How Polymer Architecture Affects Permanent Viscosity Loss of Multigrade Lubricants

Multigrade automotive lubricants contain polymeric viscosity modifiers which enable the oil to provide adequate hydrodynamic lubrication at high temperatures and good starting/pumping performance at low temperatures. Under operating conditions in engines, transmissions and gear boxes, polymeric additives undergo both temporary and permanent viscosity loss. The former is caused by flow orientation and the latter by molecular chain scission. Whatever the mechanism, original equipment manufacturers are interested in maintaining a minimum level of hydrodynamic viscosity from oil change to oil change. This is often expressed as a “stay-in-grade” requirement.
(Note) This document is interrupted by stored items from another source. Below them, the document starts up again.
{"formula": "NiCuSn", "sg": "I4mm, No. 107", "xc": "MACE-MPA-0 (machine-learned potential)", "volume per atom [Å^3/atom]": 14.8}
{"formula": "PtCu3", "sg": "Pm-3m", "case": "+0.75% biaxial strain in the (111) plane", "xc": "SevenNet-l3i5 (machine-learned potential)", "remark": "without LO-TO splitting", "highest optical phonon frequency at Γ [1/cm]": 220}
{"formula": "NbRu2Al", "sg": "P4/mmm, No. 123", "xc": "GGA-PBEsol", "calculated E_gap [eV]": 0.00}
{"formula": "YNi2P2", "sg": "I4/mmm", "xc": "GGA-PBEsol", "DOS near E_F (about ±0.2 eV) [states/eV per atom]": 0.298, "intraband plasma frequency ω_p (isotropic average) [eV]": 4.186, "in-plane Drude plasma frequency [eV]": 4.004, "c-axis Drude plasma frequency [eV]": 4.529, "directionally averaged resistivity–mean free path product [10⁻¹⁶ Ω m²]": 15.39, "(ρλ)_ab [10⁻¹⁶ Ω m²]": 17.05}
{"formula": "MgHgS2", "sg": "P-4m2, No. 115", "case": "+2% biaxial strain in the (001) plane", "xc": "GGA-PBEsol", "electron effective mass m* [m_e]": 0.14}
{"formula": "wolfram", "sg": "Im-3m, No. 229", "case": "+1% biaxial strain in the (111) plane", "xc": "GGA-PBEsol", "unit-cell edge length a [Å]": 3.167, "mass per unit volume [g/cm³]": 19.23, "mean nearest-neighbour distance [Å]": 2.709, "shortest W nearest-neighbour distance [Å]": 2.709, "longest W bond length in the first coordination shell [Å]": 2.754, "strain perpendicular to the (111) plane [%]": -0.841, "experiment": "unstrained W (bcc, Im-3m): a = 3.17 Å, density = 19.4 g/cm³ (293 K)"}
{"formula": "A15 Nb3Ir", "xc": "CHGNet 0.3.0 (machine-learned potential)", "remark": "without LO-TO splitting", "highest optical phonon frequency at Γ [1/cm]": 197}
{"formula": "B2 ruthenium monoaluminide", "xc": "r²SCAN", "ΔH_f [eV per atom]": -0.72, "experiment": "formation enthalpy = -120 kJ/mol"}
{"formula": "Ge2O", "sg": "P-3m1, No. 164", "xc": "GGA-PBEsol", "(ρλ)_ab [10⁻¹⁶ Ω m²]": 6.755, "c-axis resistivity–mean free path product [10⁻¹⁶ Ω m²]": 9.309}
{"formula": "Heusler TiNi2Sn", "xc": "r²SCAN+rVV10", "DOS near E_F (about ±0.2 eV) [states/eV per atom]": 0.611, "average Fermi velocity [10⁵ m/s]": 3.315}
{"formula": "disodium telluride", "sg": "Fm-3m, No. 225", "xc": "GW (G0W0 from PBE)", "calculated minimum direct energy gap [eV]": 3.491}
{"formula": "zinc-blende gallium(III) antimonide", "case": "+2% biaxial strain in the (001) plane", "xc": "GGA-PBEsol", "B_0 [GPa]": 47, "experiment": "unstrained GaSb (F-43m): bulk modulus = 56.14 GPa (298 K, isothermal)"}
{"formula": "Ca2PI", "sg": "R-3m", "case": "-2.4% biaxial strain in the (11-20) plane", "xc": "mBJ", "remark": "doubtful", "electron effective mass m* [m_e]": 0.48}
{"formula": "titanium tin carbide MAX phase", "sg": "P6_3/mmc, No. 194", "xc": "GGA-PBEsol", "mass per unit volume [g/cm³]": 6.460, "mean nearest-neighbour distance [Å]": 2.325, "unit-cell edge length a [Å]": 3.139, "c [Å]": 13.64, "average of the 12 shortest interatomic distances from the Sn site [Å]": 3.036, "experiment": "density = 6.36 g/cm³, a = 3.163, c = 13.675 Å"}
{"formula": "cristobalite-type boron arsenate", "case": "at 9 GPa", "xc": "GW (G0W0 from PBE)", "calculated minimum direct energy gap [eV]": 8.072}
{"formula": "CaGaSiH", "sg": "P3m1", "case": "+3% biaxial strain in the (0001) plane", "xc": "MACE-MPA-0 (machine-learned potential)", "volume per atom [Å^3/atom]": 17.5, "experiment": "unstrained CaGaSiH (P3m1): volume = 17.26 Å³/atom (diffraction)"}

Commercial viscosity modifiers (VM) span a wide range of chemistries and molecular architectures. An earlier paper (1)¹ reported on the permanent viscosity loss characteristics of SAE 5W-30 engine oils differing in VM chemistry and speculated that differences in molecular structure - linear chains, A-B block copolymers and stars - could explain most experimental observations. This paper presents a similar study on a series of SAE 15W-40 heavy duty diesel engine oils formulated with OCP, styrene/butadiene, star and PMA viscosity modifiers. Very similar relative permanent viscosity losses to those reported earlier were observed. To provide direct experimental evidence for molecular chain scission, a third set of experiments were carried out in which binary polymer/oil solutions were subjected to mechanical shear degradation according to ASTM D3945. The molecular weight distributions of the new and sheared oils were measured by gel permeation chromatography, and the results are shown to support the molecular degradation mechanisms proposed in the first paper.